List every line below containing "biaxial".

*** Working data ***

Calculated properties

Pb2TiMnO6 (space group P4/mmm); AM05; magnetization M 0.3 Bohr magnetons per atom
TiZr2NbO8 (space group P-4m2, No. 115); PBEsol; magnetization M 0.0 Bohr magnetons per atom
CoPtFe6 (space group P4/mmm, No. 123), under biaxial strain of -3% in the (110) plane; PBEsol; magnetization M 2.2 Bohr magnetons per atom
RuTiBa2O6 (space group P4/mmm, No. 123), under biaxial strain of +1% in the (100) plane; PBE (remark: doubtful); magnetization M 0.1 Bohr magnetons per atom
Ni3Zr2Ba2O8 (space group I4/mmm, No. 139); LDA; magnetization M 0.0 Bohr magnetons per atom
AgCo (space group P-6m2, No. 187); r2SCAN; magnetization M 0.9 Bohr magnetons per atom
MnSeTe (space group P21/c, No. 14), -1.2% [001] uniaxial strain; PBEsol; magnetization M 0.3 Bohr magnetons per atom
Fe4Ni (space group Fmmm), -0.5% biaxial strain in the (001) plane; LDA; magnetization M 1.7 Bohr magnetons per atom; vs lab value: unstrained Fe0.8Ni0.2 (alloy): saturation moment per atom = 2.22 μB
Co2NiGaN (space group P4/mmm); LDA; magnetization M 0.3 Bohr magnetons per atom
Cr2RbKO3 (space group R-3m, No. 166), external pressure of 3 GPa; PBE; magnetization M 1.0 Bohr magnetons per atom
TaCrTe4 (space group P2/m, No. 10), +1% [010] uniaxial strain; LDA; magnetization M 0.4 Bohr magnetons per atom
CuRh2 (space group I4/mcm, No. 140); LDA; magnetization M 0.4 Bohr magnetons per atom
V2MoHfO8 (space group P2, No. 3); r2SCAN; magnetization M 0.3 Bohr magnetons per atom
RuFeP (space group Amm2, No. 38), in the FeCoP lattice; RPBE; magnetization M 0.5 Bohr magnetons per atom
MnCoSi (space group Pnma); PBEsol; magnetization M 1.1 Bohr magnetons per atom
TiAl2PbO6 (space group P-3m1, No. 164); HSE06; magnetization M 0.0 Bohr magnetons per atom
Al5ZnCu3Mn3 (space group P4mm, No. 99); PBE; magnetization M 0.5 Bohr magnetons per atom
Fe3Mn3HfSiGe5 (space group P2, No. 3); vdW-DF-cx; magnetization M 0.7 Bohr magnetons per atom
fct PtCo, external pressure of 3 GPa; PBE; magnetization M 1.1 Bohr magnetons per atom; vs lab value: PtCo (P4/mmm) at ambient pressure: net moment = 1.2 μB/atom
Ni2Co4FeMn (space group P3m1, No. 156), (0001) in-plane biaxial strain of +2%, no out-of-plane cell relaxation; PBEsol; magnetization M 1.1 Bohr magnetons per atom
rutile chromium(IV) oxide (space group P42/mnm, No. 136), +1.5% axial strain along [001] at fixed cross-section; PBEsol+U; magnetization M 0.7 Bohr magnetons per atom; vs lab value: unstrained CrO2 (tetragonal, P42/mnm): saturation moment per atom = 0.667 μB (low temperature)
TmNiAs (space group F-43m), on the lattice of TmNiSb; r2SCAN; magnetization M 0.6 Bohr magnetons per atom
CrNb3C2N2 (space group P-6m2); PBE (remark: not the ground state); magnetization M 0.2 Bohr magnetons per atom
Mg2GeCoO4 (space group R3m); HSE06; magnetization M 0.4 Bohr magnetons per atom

***

:: Written reply ::
CoPtFe6 (space group P4/mmm, No. 123), under biaxial strain of -3% in the (110) plane; PBEsol; magnetization M 2.2 Bohr magnetons per atom
RuTiBa2O6 (space group P4/mmm, No. 123), under biaxial strain of +1% in the (100) plane; PBE (remark: doubtful); magnetization M 0.1 Bohr magnetons per atom
Fe4Ni (space group Fmmm), -0.5% biaxial strain in the (001) plane; LDA; magnetization M 1.7 Bohr magnetons per atom; vs lab value: unstrained Fe0.8Ni0.2 (alloy): saturation moment per atom = 2.22 μB
Ni2Co4FeMn (space group P3m1, No. 156), (0001) in-plane biaxial strain of +2%, no out-of-plane cell relaxation; PBEsol; magnetization M 1.1 Bohr magnetons per atom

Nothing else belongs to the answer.